After the election, Barry says, he told Fenty to make school-reform legislation the first bill sent to the council. It was, and Barry says he immediately went to bat for Hizzoner.
“When he sent it over [to the council], there were only about three of us, four at the most, who supported it,” he says. “I worked awfully hard with a couple of other people on the council to get us to the point where 11 of us voted for it.”
Barry says that Fenty has kept his promise to make education his top priority. As for any assurances that the mayor-for-life would be made a part of his plans?
“Most of us have been left out,” he says, complaining about “after-the-fact type of situations”—where councilmembers were told about issues, such as school closings, after decisions had already been made.
Asked whether he saw a lack of respect from Fenty, Barry won’t take the bait: “I don’t want us to get off on that right now.”
Barry does say, without equivocation, that he stands by his vote for the mayoral schools takeover and for Rhee’s confirmation as chancellor.
Then LL asked Barry whether he had confidence in Rhee to come up with a satisfactory final five-year plan.
Says Barry, “I got more confidence in this community’s ability to analyze, as I’m doing, and insist on a change.”
The Social Contract
LL did manage to get Barry to open up about one other issue: His practice, in place since this summer, of filing disapproval resolutions on numerous city contracts submitted to the council (“The Old Gray Mayor,” 11/28/08).
Those resolutions have, for the most part, been little more than an annoyance for the mayor’s office. But late last month, one of the disapproval resolutions filed by Barry came close to having more momentous consequences.
On Dec. 23, Barry objected to a series of four contracts providing health insurance for District employees. Each contract exercised an “option year” on contracts that the council had already approved in prior years. Problem was, the contracts were set to expire at midnight Dec. 31, and the council was on holiday recess and could not address the matter.
To hear Attorney General Peter J. Nickles tell it, some 21,000 D.C. employees would have been left uninsured if the contracts were not approved—a “catastrophic impact.”
So Nickles posted a letter to Chief Financial Officer Natwar M. Gandhi saying: Pay them anyway. Nickles reasoned that the action didn’t require council approval since the underlying contracts had already been ratified.
In a conversation with LL, Nickles called Barry’s contract holds “irresponsible and unacceptable.” He said he has been trying to meet with Barry about the rash of disapprovals for some time with no success.

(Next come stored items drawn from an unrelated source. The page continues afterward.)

Relaxed structures from a DFT study of CF2C(O)CHC(CF3)O adsorbed on Al-terminated θ-CuAl2(001)

They can include metastable forms and reference structures, such as a clean host or a free molecule. Learned potentials proposed many of the starting structures, and made any amorphous part.

A slab (Al80C5Cu30F5HO2), relaxed in rev-vdW-DF2 with the first 60 atoms held:
123
Lattice="13.5152 0 0 0 13.5152 0 0 0 25" pbc="T T F"
Al 2.275 0.068 6
Al 5.474 0.428 6
Al 13.447 2.275 6
Al 3.131 2.635 6
Al 7.681 2.771 6
Al 10.88 3.131 6
Al 5.338 4.978 6
Al 8.537 5.338 6
Al 13.087 5.474 6
Al 2.771 5.834 6
Al 10.744 7.681 6
Al 0.428 8.041 6
Al 4.978 8.177 6
Al 8.177 8.537 6
Al 2.635 10.384 6
Al 5.834 10.744 6
Al 10.384 10.88 6
Al 0.068 11.24 6
Al 8.041 13.087 6
Al 11.24 13.447 6
Cu 0 0 7.218
Cu 9.461 1.352 7.218
Cu 5.406 2.703 7.218
Cu 1.352 4.055 7.218
Cu 10.812 5.406 7.218
Cu 6.758 6.758 7.218
Cu 2.703 8.109 7.218
Cu 12.164 9.461 7.218
Cu 8.109 10.812 7.218
Cu 4.055 12.164 7.218
Al 3.987 0.924 8.435
Al 7.186 1.284 8.435
Al 11.736 1.419 8.435
Al 1.419 1.779 8.435
Al 9.393 3.627 8.435
Al 12.591 3.987 8.435
Al 3.627 4.122 8.435
Al 6.826 4.482 8.435
Al 1.284 6.33 8.435
Al 4.482 6.69 8.435
Al 9.033 6.826 8.435
Al 12.232 7.186 8.435
Al 6.69 9.033 8.435
Al 9.889 9.393 8.435
Al 0.924 9.529 8.435
Al 4.122 9.889 8.435
Al 12.096 11.736 8.435
Al 1.779 12.096 8.435
Al 6.33 12.232 8.435
Al 9.529 12.591 8.435
Cu 0 0 9.653
Cu 9.461 1.352 9.653
Cu 5.406 2.703 9.653
Cu 1.352 4.055 9.653
Cu 10.812 5.406 9.653
Cu 6.758 6.758 9.653
Cu 2.703 8.109 9.653
Cu 12.164 9.461 9.653
Cu 8.109 10.812 9.653
Cu 4.055 12.164 9.653
Al 5.488 0.434 10.805
Al 13.387 2.281 10.773
Al 3.112 2.606 10.767
Al 7.654 2.812 10.793
Al 5.335 4.993 10.817
Al 8.515 5.346 10.797
Al 13.114 5.519 10.776
Al 2.825 5.79 10.832
Al 4.977 8.15 10.827
Al 8.229 8.537 10.8
Al 2.593 10.361 10.764
Al 5.819 10.712 10.787
Al 10.402 10.879 10.823
Al 0.071 11.211 10.783
Al 8.023 13.109 10.818
Al 11.229 13.437 10.821
Al 2.246 0.044 10.872
Al 10.848 3.147 10.883
Al 10.786 7.678 10.86
Al 0.481 8.056 10.878
Cu 5.338 2.756 12.139
Cu 1.342 4.023 12.071
Cu 6.77 6.814 12.103
Cu 2.784 8.023 12.072
Cu 8.135 10.846 12.125
Cu 4.006 12.162 12.132
Cu 13.511 13.441 12.149
Cu 9.431 1.425 12.159
Cu 10.78 5.392 12.162
Cu 12.265 9.414 12.204
Al 6.65 9.154 13.036
Al 1.627 11.67 13.041
Al 3.913 0.9 13.065
Al 7.134 1.286 13.087
Al 11.769 1.48 13.079
Al 1.334 1.731 13.085
Al 8.962 3.787 13.064
Al 12.594 3.979 13.09
Al 9.034 6.872 13.104
Al 12.44 7.053 13.053
Al 9.907 9.346 13.091
Al 4.081 9.928 13.082
Al 12.016 11.706 13.09
Al 6.324 12.298 13.068
Al 9.572 12.638 13.085
Al 1.454 6.193 13.182
Al 6.364 4.688 13.341
Al 3.345 3.568 13.387
Al 4.748 7.245 13.538
Al 1.012 9.036 13.563
O 4.926 5.568 14.324
C 3.726 4.934 14.902
O 3.871 7.915 15.05
C 2.569 5.916 15.108
C 2.754 7.303 15.344
C 1.585 8.232 15.532
H 1.721 5.466 15.64
F 5.212 3.482 16.063
C 4.153 4.333 16.23
F 0.537 7.588 16.174
F 1.943 9.303 16.329
F 3.14 3.614 16.777
F 4.542 5.251 17.149

A slab (Al80C5Cu30F5HO2), relaxed in rev-vdW-DF2 with the first 60 atoms held:
123
Lattice="13.5152 0 0 0 13.5152 0 0 0 25" pbc="T T F"
Al 2.275 0.068 6
Al 5.474 0.428 6
Al 13.447 2.275 6
Al 3.131 2.635 6
Al 7.681 2.771 6
Al 10.88 3.131 6
Al 5.338 4.978 6
Al 8.537 5.338 6
Al 13.087 5.474 6
Al 2.771 5.834 6
Al 10.744 7.681 6
Al 0.428 8.041 6
Al 4.978 8.177 6
Al 8.177 8.537 6
Al 2.635 10.384 6
Al 5.834 10.744 6
Al 10.384 10.88 6
Al 0.068 11.24 6
Al 8.041 13.087 6
Al 11.24 13.447 6
Cu 0 0 7.218
Cu 9.461 1.352 7.218
Cu 5.406 2.703 7.218
Cu 1.352 4.055 7.218
Cu 10.812 5.406 7.218
Cu 6.758 6.758 7.218
Cu 2.703 8.109 7.218
Cu 12.164 9.461 7.218
Cu 8.109 10.812 7.218
Cu 4.055 12.164 7.218
Al 3.987 0.924 8.435
Al 7.186 1.284 8.435
Al 11.736 1.419 8.435
Al 1.419 1.779 8.435
Al 9.393 3.627 8.435
Al 12.591 3.987 8.435
Al 3.627 4.122 8.435
Al 6.826 4.482 8.435
Al 1.284 6.33 8.435
Al 4.482 6.69 8.435
Al 9.033 6.826 8.435
Al 12.232 7.186 8.435
Al 6.69 9.033 8.435
Al 9.889 9.393 8.435
Al 0.924 9.529 8.435
Al 4.122 9.889 8.435
Al 12.096 11.736 8.435
Al 1.779 12.096 8.435
Al 6.33 12.232 8.435
Al 9.529 12.591 8.435
Cu 0 0 9.653
Cu 9.461 1.352 9.653
Cu 5.406 2.703 9.653
Cu 1.352 4.055 9.653
Cu 10.812 5.406 9.653
Cu 6.758 6.758 9.653
Cu 2.703 8.109 9.653
Cu 12.164 9.461 9.653
Cu 8.109 10.812 9.653
Cu 4.055 12.164 9.653
Al 2.274 0.052 10.843
Al 5.495 0.419 10.807
Al 13.426 2.261 10.815
Al 3.115 2.603 10.804
Al 7.694 2.803 10.805
Al 10.898 3.126 10.803
Al 5.339 4.981 10.816
Al 8.552 5.351 10.839
Al 13.095 5.534 10.828
Al 2.813 5.818 10.755
Al 10.761 7.695 10.811
Al 4.979 8.206 10.818
Al 8.218 8.539 10.797
Al 2.596 10.381 10.778
Al 5.831 10.733 10.822
Al 0.062 11.214 10.833
Al 8.047 13.082 10.835
Al 11.236 13.393 10.767
Al 0.416 8.069 10.899
Al 10.398 10.855 10.877
Cu 9.459 1.351 12.114
Cu 5.404 2.712 12.121
Cu 1.312 4.051 12.132
Cu 6.756 6.776 12.133
Cu 2.676 8.107 12.122
Cu 12.157 9.466 12.081
Cu 8.127 10.823 12.149
Cu 4.049 12.163 12.122
Cu 0.022 13.459 12.139
Cu 10.845 5.442 12.159
Al 12.518 3.822 13.045
Al 1.286 6.307 13.014
Al 9.061 7.012 13.028
Al 1.761 11.855 13.032
Al 9.738 12.57 13.017
Al 3.935 0.945 13.076
Al 7.166 1.243 13.071
Al 11.723 1.311 13.127
Al 1.447 1.755 13.094
Al 9.374 3.632 13.081
Al 3.618 4.164 13.071
Al 6.89 4.473 13.081
Al 4.458 6.645 13.071
Al 6.626 9.074 13.089
Al 4.101 9.888 13.114
Al 6.33 12.277 13.091
Al 12.285 11.643 13.3
Al 11.887 7.369 13.353
Al 0.903 9.375 13.42
Al 9.85 9.54 13.406
O 13.512 6.861 14.217
C 0.168 8.164 14.99
O 10.324 9.849 15.175
C 12.242 8.482 15.306
C 11.623 9.747 15.373
C 12.322 11.055 15.351
F 2.196 7.17 15.755
H 11.664 7.686 15.808
F 0.071 11.002 15.911
F 11.619 12.008 16.072
C 1.03 7.77 16.174
F 1.378 8.831 16.924
F 0.426 6.869 16.999

A slab (Al80C5Cu30F5HO2), relaxed in rev-vdW-DF2 with the first 60 atoms held:
123
Lattice="13.5152 0 0 0 13.5152 0 0 0 25" pbc="T T F"
Al 2.275 0.068 6
Al 5.474 0.428 6
Al 13.447 2.275 6
Al 3.131 2.635 6
Al 7.681 2.771 6
Al 10.88 3.131 6
Al 5.338 4.978 6
Al 8.537 5.338 6
Al 13.087 5.474 6
Al 2.771 5.834 6
Al 10.744 7.681 6
Al 0.428 8.041 6
Al 4.978 8.177 6
Al 8.177 8.537 6
Al 2.635 10.384 6
Al 5.834 10.744 6
Al 10.384 10.88 6
Al 0.068 11.24 6
Al 8.041 13.087 6
Al 11.24 13.447 6
Cu 0 0 7.218
Cu 9.461 1.352 7.218
Cu 5.406 2.703 7.218
Cu 1.352 4.055 7.218
Cu 10.812 5.406 7.218
Cu 6.758 6.758 7.218
Cu 2.703 8.109 7.218
Cu 12.164 9.461 7.218
Cu 8.109 10.812 7.218
Cu 4.055 12.164 7.218
Al 3.987 0.924 8.435
Al 7.186 1.284 8.435
Al 11.736 1.419 8.435
Al 1.419 1.779 8.435
Al 9.393 3.627 8.435
Al 12.591 3.987 8.435
Al 3.627 4.122 8.435
Al 6.826 4.482 8.435
Al 1.284 6.33 8.435
Al 4.482 6.69 8.435
Al 9.033 6.826 8.435
Al 12.232 7.186 8.435
Al 6.69 9.033 8.435
Al 9.889 9.393 8.435
Al 0.924 9.529 8.435
Al 4.122 9.889 8.435
Al 12.096 11.736 8.435
Al 1.779 12.096 8.435
Al 6.33 12.232 8.435
Al 9.529 12.591 8.435
Cu 0 0 9.653
Cu 9.461 1.352 9.653
Cu 5.406 2.703 9.653
Cu 1.352 4.055 9.653
Cu 10.812 5.406 9.653
Cu 6.758 6.758 9.653
Cu 2.703 8.109 9.653
Cu 12.164 9.461 9.653
Cu 8.109 10.812 9.653
Cu 4.055 12.164 9.653
Al 13.404 2.298 10.722
Al 5.476 0.423 10.778
Al 7.675 2.797 10.801
Al 10.877 3.141 10.83
Al 5.299 4.951 10.8
Al 8.518 5.328 10.82
Al 13.108 5.521 10.788
Al 2.789 5.822 10.753
Al 10.745 7.682 10.836
Al 8.188 8.524 10.82
Al 2.623 10.413 10.796
Al 5.817 10.698 10.778
Al 10.406 10.885 10.821
Al 0.102 11.244 10.786
Al 8.024 13.089 10.818
Al 11.247 13.417 10.817
Al 2.295 0.092 10.91
Al 3.132 2.626 10.888
Al 0.448 8.061 10.861
Al 4.966 8.162 10.858
Cu 9.483 1.347 12.145
Cu 5.358 2.669 12.132
Cu 1.393 4.077 12.09
Cu 10.811 5.41 12.145
Cu 6.705 6.742 12.149
Cu 2.702 8.129 12.145
Cu 12.204 9.447 12.141
Cu 8.138 10.793 12.126
Cu 4.054 12.167 12.095
Cu 0.029 13.502 12.117
Al 4.328 6.369 12.996
Al 1.022 9.818 13.049
Al 7.231 1.251 13.069
Al 11.771 1.48 13.069
Al 1.111 1.876 13.121
Al 9.271 3.668 13.076
Al 12.619 3.989 13.068
Al 6.763 4.463 13.138
Al 1.367 6.292 13.143
Al 9.006 6.862 13.095
Al 12.382 7.132 13.071
Al 6.599 9.06 13.073
Al 9.906 9.322 13.086
Al 4.116 9.918 13.117
Al 12.161 11.712 13.132
Al 6.38 12.176 13.065
Al 9.661 12.541 13.074
Al 4.6 0.669 13.391
Al 1.879 12.333 13.421
Al 3.474 3.628 13.603
O 2.452 2.104 14.303
C 3.307 1.079 14.94
O 4.3 3.84 15.18
C 2.475 13.331 15.155
F 3.298 12.449 15.881
F 1.4 0.1 16.016
C 3.966 1.655 16.133
C 4.395 2.937 16.171
H 4.136 1.005 16.99
F 6.377 3.908 17.025
C 5.116 3.505 17.37
F 4.484 4.6 17.864
F 5.244 2.615 18.379

A slab (Al80C5Cu30F5HO2), relaxed in rev-vdW-DF2 with the first 60 atoms held:
123
Lattice="13.5152 0 0 0 13.5152 0 0 0 25" pbc="T T F"
Al 2.275 0.068 6
Al 5.474 0.428 6
Al 13.447 2.275 6
Al 3.131 2.635 6
Al 7.681 2.771 6
Al 10.88 3.131 6
Al 5.338 4.978 6
Al 8.537 5.338 6
Al 13.087 5.474 6
Al 2.771 5.834 6
Al 10.744 7.681 6
Al 0.428 8.041 6
Al 4.978 8.177 6
Al 8.177 8.537 6
Al 2.635 10.384 6
Al 5.834 10.744 6
Al 10.384 10.88 6
Al 0.068 11.24 6
Al 8.041 13.087 6
Al 11.24 13.447 6
Cu 0 0 7.218
Cu 9.461 1.352 7.218
Cu 5.406 2.703 7.218
Cu 1.352 4.055 7.218
Cu 10.812 5.406 7.218
Cu 6.758 6.758 7.218
Cu 2.703 8.109 7.218
Cu 12.164 9.461 7.218
Cu 8.109 10.812 7.218
Cu 4.055 12.164 7.218
Al 3.987 0.924 8.435
Al 7.186 1.284 8.435
Al 11.736 1.419 8.435
Al 1.419 1.779 8.435
Al 9.393 3.627 8.435
Al 12.591 3.987 8.435
Al 3.627 4.122 8.435
Al 6.826 4.482 8.435
Al 1.284 6.33 8.435
Al 4.482 6.69 8.435
Al 9.033 6.826 8.435
Al 12.232 7.186 8.435
Al 6.69 9.033 8.435
Al 9.889 9.393 8.435
Al 0.924 9.529 8.435
Al 4.122 9.889 8.435
Al 12.096 11.736 8.435
Al 1.779 12.096 8.435
Al 6.33 12.232 8.435
Al 9.529 12.591 8.435
Cu 0 0 9.653
Cu 9.461 1.352 9.653
Cu 5.406 2.703 9.653
Cu 1.352 4.055 9.653
Cu 10.812 5.406 9.653
Cu 6.758 6.758 9.653
Cu 2.703 8.109 9.653
Cu 12.164 9.461 9.653
Cu 8.109 10.812 9.653
Cu 4.055 12.164 9.653
Al 2.258 0.099 10.821
Al 5.474 0.413 10.812
Al 3.134 2.62 10.825
Al 7.693 2.824 10.821
Al 10.912 3.122 10.788
Al 5.322 4.995 10.759
Al 13.088 5.479 10.787
Al 2.799 5.84 10.799
Al 10.713 7.667 10.782
Al 0.413 8.02 10.806
Al 5 8.189 10.812
Al 8.199 8.509 10.801
Al 2.599 10.407 10.82
Al 5.829 10.722 10.803
Al 0.06 11.251 10.823
Al 7.997 13.057 10.788
Al 11.221 13.402 10.796
Al 13.421 2.318 10.853
Al 8.57 5.346 10.92
Al 10.378 10.848 10.851
Cu 9.402 1.269 12.041
Cu 5.433 2.688 12.142
Cu 1.406 4.079 12.112
Cu 10.825 5.353 12.11
Cu 6.818 6.738 12.14
Cu 2.717 8.144 12.127
Cu 12.147 9.456 12.134
Cu 8.124 10.768 12.131
Cu 4.024 12.164 12.121
Cu 13.44 0.091 12.184
Al 7.144 1.122 13.041
Al 3.928 0.925 13.092
Al 11.62 1.604 13.103
Al 1.465 1.815 13.118
Al 9.45 3.441 13.072
Al 3.687 4.184 13.083
Al 6.738 4.504 13.097
Al 1.273 6.422 13.053
Al 4.497 6.672 13.076
Al 12.205 7.197 13.073
Al 6.686 9.008 13.105
Al 9.822 9.141 13.06
Al 0.93 9.618 13.078
Al 4.216 9.883 13.067
Al 12.046 11.752 13.114
Al 1.722 12.114 13.098
Al 6.311 12.172 13.116
Al 9.56 12.553 13.085
Al 12.874 4.495 13.35
Al 9.045 6.64 13.442
O 8.171 4.099 14.277
O 10.624 2.815 14.409
C 8.794 5.212 15.03
C 10.979 3.861 15.255
C 12.457 3.974 15.331
C 10.141 4.882 15.565
F 13.039 2.751 15.709
F 6.566 5.778 15.669
C 7.837 5.575 16.149
H 10.569 5.659 16.204
F 12.869 4.898 16.264
F 8.225 6.718 16.763
F 7.721 4.62 17.105

A slab (Al80C5Cu30F5HO2), relaxed in rev-vdW-DF2 with the first 60 atoms held:
123
Lattice="13.5152 0 0 0 13.5152 0 0 0 25" pbc="T T F"
Al 2.275 0.068 6
Al 5.474 0.428 6
Al 13.447 2.275 6
Al 3.131 2.635 6
Al 7.681 2.771 6
Al 10.88 3.131 6
Al 5.338 4.978 6
Al 8.537 5.338 6
Al 13.087 5.474 6
Al 2.771 5.834 6
Al 10.744 7.681 6
Al 0.428 8.041 6
Al 4.978 8.177 6
Al 8.177 8.537 6
Al 2.635 10.384 6
Al 5.834 10.744 6
Al 10.384 10.88 6
Al 0.068 11.24 6
Al 8.041 13.087 6
Al 11.24 13.447 6
Cu 0 0 7.218
Cu 9.461 1.352 7.218
Cu 5.406 2.703 7.218
Cu 1.352 4.055 7.218
Cu 10.812 5.406 7.218
Cu 6.758 6.758 7.218
Cu 2.703 8.109 7.218
Cu 12.164 9.461 7.218
Cu 8.109 10.812 7.218
Cu 4.055 12.164 7.218
Al 3.987 0.924 8.435
Al 7.186 1.284 8.435
Al 11.736 1.419 8.435
Al 1.419 1.779 8.435
Al 9.393 3.627 8.435
Al 12.591 3.987 8.435
Al 3.627 4.122 8.435
Al 6.826 4.482 8.435
Al 1.284 6.33 8.435
Al 4.482 6.69 8.435
Al 9.033 6.826 8.435
Al 12.232 7.186 8.435
Al 6.69 9.033 8.435
Al 9.889 9.393 8.435
Al 0.924 9.529 8.435
Al 4.122 9.889 8.435
Al 12.096 11.736 8.435
Al 1.779 12.096 8.435
Al 6.33 12.232 8.435
Al 9.529 12.591 8.435
Cu 0 0 9.653
Cu 9.461 1.352 9.653
Cu 5.406 2.703 9.653
Cu 1.352 4.055 9.653
Cu 10.812 5.406 9.653
Cu 6.758 6.758 9.653
Cu 2.703 8.109 9.653
Cu 12.164 9.461 9.653
Cu 8.109 10.812 9.653
Cu 4.055 12.164 9.653
Al 7.993 13.109 10.746
Al 5.465 0.437 10.828
Al 3.111 2.604 10.773
Al 7.705 2.782 10.808
Al 10.928 3.102 10.767
Al 5.31 4.976 10.823
Al 8.533 5.315 10.8
Al 13.09 5.473 10.84
Al 2.764 5.815 10.822
Al 10.737 7.69 10.805
Al 0.419 8.05 10.845
Al 4.97 8.192 10.829
Al 8.189 8.526 10.814
Al 2.599 10.413 10.793
Al 5.823 10.727 10.816
Al 10.417 10.94 10.818
Al 0.057 11.254 10.809
Al 2.265 0.071 10.858
Al 13.455 2.243 10.87
Al 11.275 13.468 10.907
Cu 9.511 1.337 12.116
Cu 5.429 2.709 12.127
Cu 10.818 5.406 12.11
Cu 6.729 6.748 12.13
Cu 2.695 8.115 12.135
Cu 8.13 10.794 12.126
Cu 4.074 12.192 12.125
Cu 0.018 13.494 12.069
Cu 1.306 4.013 12.162
Cu 12.162 9.519 12.162
Al 3.853 1.025 13.028
Al 12.47 3.806 13.039
Al 9.867 9.264 13.042
Al 1.006 9.707 13.044
Al 9.508 12.583 12.998
Al 7.211 1.24 13.072
Al 9.446 3.597 13.104
Al 3.585 4.061 13.117
Al 6.948 4.447 13.06
Al 1.222 6.34 13.093
Al 4.419 6.566 13.065
Al 9.014 6.798 13.102
Al 12.259 7.186 13.088
Al 6.606 9.049 13.075
Al 4.122 9.917 13.105
Al 6.375 12.279 13.081
Al 1.315 1.78 13.319
Al 1.916 12.235 13.329
Al 11.731 1.3 13.445
Al 12.474 11.685 13.382
O 10.84 12.248 14.235
O 0.493 1.259 14.904
C 11.477 13.402 14.978
C 0.462 0.023 15.36
C 1.751 12.812 15.39
C 12.784 12.818 15.425
F 9.281 0.486 15.715
F 2.8 0.059 15.871
C 10.557 0.209 16.136
H 12.761 11.936 16.08
F 1.697 11.675 16.179
F 11.007 1.297 16.803
F 10.436 12.714 17.04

Says Barry—whose political sparring with Nickles goes back to when he was mayor and the litigator was often suing the city—“You know Peter does me a favor when he goes off half-cocked.”
He took the opportunity to explain the reasoning behind his obstructionist ways—to call attention, he says, to a broken procurement system. “The situation,” he says, “has gotten worse under Mayor Fenty than it was under [Mayor Anthony A. Williams].”

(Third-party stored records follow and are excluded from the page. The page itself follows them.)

Relaxed surfaces of VPO5 (P4/n)

Miller indices refer to the conventional cell with roughly a = 6.0 Å, c = 4.4 Å. A slab's termination, or an adsorbate's site, needn't be the most stable one. Unless it was free, the lattice is the bulk crystal's, which may come from another functional.

A (001) slab (50 O, 10 P and 10 V atoms), relaxed in r2SCAN+rVV10 with the first 26 atoms held:
70
Lattice="6.0056 0 0 0 6.0056 0 0 0 37.1936" pbc="T T F"
O 4.181 0.3 15.244
O 4.828 2.702 15.244
O 2.702 4.181 15.244
O 0.3 4.828 15.244
V 4.504 4.504 15.609
O 1.501 1.501 15.766
O 4.504 4.504 17.184
V 1.501 1.501 17.342
O 5.705 1.178 17.707
O 3.303 1.825 17.707
O 1.178 3.303 17.707
O 1.825 5.705 17.707
P 4.504 1.501 18.597
P 1.501 4.504 18.597
O 4.181 0.3 19.487
O 4.828 2.702 19.487
O 2.702 4.181 19.487
O 0.3 4.828 19.487
V 4.504 4.504 19.852
O 1.501 1.501 20.009
O 4.504 4.504 21.427
V 1.501 1.501 21.585
O 5.705 1.178 21.95
O 3.303 1.825 21.95
O 1.178 3.303 21.95
O 1.825 5.705 21.95
O 1.501 1.501 7.251
V 1.501 1.501 8.8
O 5.697 1.158 9.178
O 3.312 1.845 9.178
O 1.158 3.312 9.178
O 1.845 5.697 9.178
P 4.504 1.501 10.064
P 1.501 4.504 10.064
O 4.178 0.29 10.952
O 4.83 2.712 10.952
O 2.712 4.178 10.952
O 0.29 4.83 10.952
V 4.504 4.504 11.374
O 1.501 1.501 11.525
O 4.504 4.504 12.948
V 1.501 1.501 13.097
O 5.703 1.179 13.461
O 3.305 1.824 13.461
O 1.179 3.305 13.461
O 1.824 5.703 13.461
P 4.504 1.501 14.353
P 1.501 4.504 14.353
P 4.504 1.501 22.84
P 1.501 4.504 22.84
O 4.182 0.302 23.733
O 4.827 2.701 23.733
O 2.701 4.182 23.733
O 0.302 4.827 23.733
V 4.504 4.504 24.096
O 1.501 1.501 24.246
O 4.504 4.504 25.669
V 1.501 1.501 25.82
O 5.715 1.175 26.241
O 3.293 1.828 26.241
O 1.175 3.293 26.241
O 1.828 5.715 26.241
P 4.504 1.501 27.129
P 1.501 4.504 27.129
O 4.161 0.309 28.016
O 4.847 2.694 28.016
O 2.694 4.161 28.016
O 0.309 4.847 28.016
V 4.504 4.504 28.393
O 4.504 4.504 29.943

In the case of the health care contracts, he says, “what should have happened, the mayor should have had these contracts over here 45, 60 days before Dec. 31.…If I
had not come into work on the 23rd—which I did—I would have missed it. That’s not fair.”
In any case, the insurance contracts were never in danger of expiring, Barry says, because he lifted his hold before Dec. 31 at Gray’s request: “The chairman asked me about it. I said, ‘All right, no problem!’”
What can Fenty do to stop the chronic disapprovals? Barry said he needs to fix the procurement process. “Make it work!” he said. “Follow the law!”